Like her onetime boss and now fellow-candidate, she wants to please the core of extremist Republican primary voters, many of them part of America’s deadly gun culture. In the midst of a mass shooting crisis in this country and nearly daily incidents in which children and adults are killed in public places and their own homes, Haley tweeted a photo showing her with an attack weapon with her finger on the trigger and the caption, “Making sure our military has the equipment they need to keep us safe is a priority…” Under the guise of supporting the
military candidate Haley promoted the very attack guns that can be bought and carried in most blue states. She also thanked the manufacturer of the gun she held and a gun-rights organization. At a campaign stop in New Hampshire shortly after the mass shooting in a school of Nashville, Tennessee, Haley rejected any gun-control measures. Instead, she assured fellow-Republicans, “Everybody wants to talk about gun control. My thing is, I don't want to take away your ability to protect yourself until they do those things that protect those kids." She said it is okay to have metal detectors in schools.
To emphasize the generational gap between herself (she is 51 years old) and the two heavy weights for 2024, Joe Biden and Donald Trump. Haley called for mandatory mental competency tests for politicians 75-years old. But although Trump will be 77-years old in June, Haley exempts the former president from her “old age” campaign attacks on Joe Biden, who is four years older than Trump and will be 81-years old in November.
Many voters, Democrats and Republicans, are uncomfortable with the advanced age of both Biden and Trump along with the old guard in the Congress. Thus, it is quite legitimate to discuss the age of candidates for the highest offices in the land.
The question is, how to frame such discussions. And Haley has not come up with right answer.

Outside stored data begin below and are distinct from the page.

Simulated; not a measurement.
{"formula": "Cu3Au", "space_group": "Pm-3m", "property": "the elastic constants, and the bulk, shear and Young's moduli", "method": {"name": "small strains, starting from the crystal as relaxed in BEEF-vdW", "program": "VASP 6.6.1", "run_in": "BEEF-vdW", "as_run": ["VASP strained the relaxed crystal, in BEEF-vdW."], "in_general": "The cell is strained slightly along each independent direction, its atoms are relaxed, and the elastic constants are read from the stresses, in the ground state's own method and magnetic order. The moduli are Hill's means for a dense polycrystal at 0 K. They say how a perfect crystal gives at first, and nothing of when it yields or breaks. Our DFT code, VASP or ABINIT gives the forces and stresses, and our own scripts fit the constants to them. Outside our DFT code they also relax the atoms, and they correct VASP's stress for its cutoff."}, "notes": ["VASP strained the relaxed crystal, in BEEF-vdW."], "structure": {"cell": {"a": 3.823}, "sites": [["Cu", "3c", 0, 0.5, 0.5], ["Au", "1a", 0, 0, 0]], "relaxed_in": "BEEF-vdW", "starting_structure": "a measured one from the Crystallography Open Database"}, "values": {"bulk_modulus_in_GPa": 123, "shear_modulus_in_GPa": 39, "Young's_modulus_in_GPa": 107}, "notes_on_the_results": {"notes": ["Elastic constants in GPa (atoms relaxed under strains of about 2%): C₁₁ = 152, C₁₂ = 108, C₄₄ = 58.8.", "A polycrystal, by Hill's mean: bulk modulus 123 GPa, shear modulus 39.5 GPa, Young's modulus 107 GPa, Poisson's ratio 0.35."]}, "run_times": {"this_calculation": ["The learned potential PET-OMat, finite-difference Hessian to precondition DFT's relaxation, 2 runs (4 atoms): 1 s each on 4 vCPUs (AMD EPYC).", "VASP, BEEF-vdW relaxation in a fixed cell for the elastic constants, 2 runs (4 atoms, 19×19×19 k-mesh, 1 step): 3.0 to 4.7 min each on 16 vCPUs.", "Together these used 2.1 vCPU-hours."]}}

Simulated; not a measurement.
{"formula": "Zr4SiC3", "space_group": "P6_3/mmc", "property": "surface energy and work function", "of": {"face": "(1 0 -1 0)", "termination": "Si (out of Zr2SiC2), with 2 Zr (out of Zr4C2) at 0.97 Å, 2 C (out of Zr2SiC2) at 1.93 Å, Zr2Si (out of Zr2SiC2) at 2.90 Å, Zr2C2 (out of Zr4C2) at 3.87 Å, Zr2C2 (out of Zr2SiC2) at 4.83 Å and Zr2SiC2 at 5.80 Å beneath it as cut"}, "method": {"name": "r²SCAN on a slab", "program": "dft", "known_error": "In our r²SCAN tests, work functions were 0.2 eV too low on average and up to 0.7 (37 faces of 16 crystals), and five elements' mean surface energies within 21% of measurement; compounds' are untested."}, "notes": ["The surface stress is rough: in our test on one face of a metal, it went from 0.8 to 1.9 N/m with the mesh and the thickness.", "The cut isn't flat, but goes round some atoms.", "The cut breaks 34.6 Zr–Zr (3.27 to 3.35 Å), 14.8 Zr–C (2.27 to 2.41 Å) and 4.9 Zr–Si (2.85 Å) bonds per nm², for the two new faces together.", "The slab is bare and stoichiometric. A learned potential (PET-OMat) chose its cut and starting positions, from which r²SCAN relaxed it. A reconstruction may have been missed, and no other thickness was tried."], "structure": {"cell": {"a": 3.348, "c": 24.207}, "sites": [["Zr", "4e", 0, 0, 0.1638], ["Zr", "4f", "1/3", "2/3", 0.0545], ["Si", "2c", "1/3", "2/3", 0.25], ["C", "2a", 0, 0, 0], ["C", "4f", "1/3", "2/3", 0.6143]], "relaxed_in": "r²SCAN", "starting_structure": "a calculated one from the Open Quantum Materials Database", "slab": {"atoms": 64, "thickness_A": 11.6, "surface_cell": {"a": 3.35, "b": 24.21, "gamma": 90.0}}}, "values": {"surface_energy_J_per_m2": 1.9, "work_function_eV": 3.28, "tensile_surface_stress_averaged_over_directions_N_per_m": 1.5, "outer_atoms_move_out_from_slab_middle_A": {"Si": -0.84}}, "ground_state": {"method": "r²SCAN", "program": "dft", "energy_above_hull_meV_per_atom": 54, "magnetic_order": "none"}, "notes_on_the_results": {"notes": ["Relaxing forms new Si–Si bonds of 2.47 Å."]}, "run_times": {"this_property": ["The learned potential PET-OMat, first guess at the structure, which DFT may not use (16 atoms): 13 s on 4 vCPUs (AMD EPYC).", "The learned potential PET-OMat, screening and relaxations of candidate slabs, 4 runs: from 50 s (at most 112 atoms, 1 face) to 3.8 min (at most 200 atoms, 4 faces) on 16 vCPUs (AMD EPYC), summing to 9.2 min.", "r²SCAN relaxation in a fixed cell, 2 runs (cell with vacuum): 72 s (32 atoms, 77 k-points, 7 steps) and 98 s (64 atoms, 22 k-points, 6 steps) on 16 vCPUs.", "r²SCAN relaxation in a fixed cell (64 atoms, 22 k-points, cell with vacuum, 7 steps): 7 s on one H100 GPU.", "r²SCAN single point, 4 runs: from 39 s (16 atoms, 1,173 k-points) to 76 s (32 atoms, 170 k-points, cell with vacuum) on 16 vCPUs (AMD EPYC), summing to 3.7 min.", "r²SCAN single point, 2 runs: 4 s (32 atoms, 510 k-points) and 6 s (64 atoms, 51 k-points, cell with vacuum) on one H100 GPU.", "Together these used 4.2 vCPU-hours and 17 s of an H100.", "These runs were for 3 cuts of its faces together."]}}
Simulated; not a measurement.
{"formula": "BaCu3Ti4O12", "space_group": "Im-3", "property": "band gap and magnetic moments under pressure", "method": {"name": "r²SCAN, from cells of slightly less and more volume with the shape and atoms relaxed, at 0 K", "program": "dft", "known_error": "In our tests of r²SCAN on nine mostly stiff crystals without moments, the gap's dE/d ln V was on average 1.0 eV from the measured one and its dE/dP 7 meV per GPa, though a soft crystal's error per GPa can be many times that, and those tests say nothing of a magnet's slopes."}, "notes": ["The remaining notes are on the crystal's structure and ground state.", "r²SCAN can choose the wrong magnetic order, or give one to a crystal that really has none."], "caution": "Some of these results are doubtful; see the notes after them.", "structure": {"cell": {"a": 7.484}, "sites": [["Ba", "2a", 0, 0, 0], ["Cu", "6b", 0, 0.5, 0.5], ["Ti", "8c", 0.25, 0.25, 0.25], ["O", "24g", 0, 0.1832, 0.3089]], "relaxed_in": "r²SCAN", "starting_structure": "a calculated one from the Open Quantum Materials Database"}, "values": {"gap_slope_with_pressure_meV_per_GPa": 0.1, "gap_slope_with_log_volume_eV": -0.03, "least_direct_gap_slope_with_log_volume_eV": -0.03, "log_moment_slope_with_log_volume": 0.23, "hydrostatic_bulk_modulus_GPa": 220}, "ground_state": {"method": "r²SCAN", "program": "dft", "energy_above_hull_meV_per_atom": 87, "band_gap_eV": 1.26, "magnetic_order": "antiferromagnetic"}, "notes_on_the_results": {"notes": ["With 2% less and more volume (steps of 0.02 in ln V), and the shape and atoms relaxed, in the same magnetic order, the pressure changes by +4.58 and −4.20 GPa, which is a bulk modulus of 220 GPa.", "The r²SCAN gap changes by −1 meV when squeezed and by −2 meV when stretched, so dE/d ln V is −0.03 eV and dE/dP is 0.1 meV per GPa. The two sides differ, so that slope is rough.", "The least direct gap changes by −1 meV when squeezed and by −2 meV when stretched, so its dE/d ln V is −0.03 eV and its dE/dP is 0.1 meV per GPa. The two sides differ, so that slope is rough.", "The integral of the spin density's size, which is 0.15 μB per atom, changes by −0.48% when squeezed and by +0.46% when stretched, so d ln m/d ln V is 0.23.", "A slope of under 1 eV in the volume is within the method's error, so even its sign is unsure.", "The remaining notes are on the crystal's structure and ground state.", "Without a U, the gap in r²SCAN of a compound with moments on an open d shell can be several times too narrow."]}, "run_times": {"this_property": ["r²SCAN relaxation in a fixed cell, 3 runs (40 atoms, 5×5×5 k-mesh, spin-polarised): from 27 s (2 steps) to 34 s (3 steps) on 16 vCPUs (AMD EPYC), summing to 93 s.", "r²SCAN single point with band energies, 3 runs (40 atoms, 5×5×5 k-mesh, bands at 20 k-points, spin-polarised): 22 to 28 s each on 16 vCPUs (AMD EPYC), summing to 75 s.", "Together these used 45 vCPU-minutes."]}}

Instead, her public statement that it is unlikely for the Biden to live until he is 86 years old and that therefore a vote for Biden in 2024 will be a vote for Kamala Harris is as shameful as her mandatory pro-gun photo on Twitter.
But as the great Irish writer Finton O’Toole wrote in the New York Review of Books on Trump’s current legal problems and by extension the political culture the former president created, “the shameless cannot be shamed.”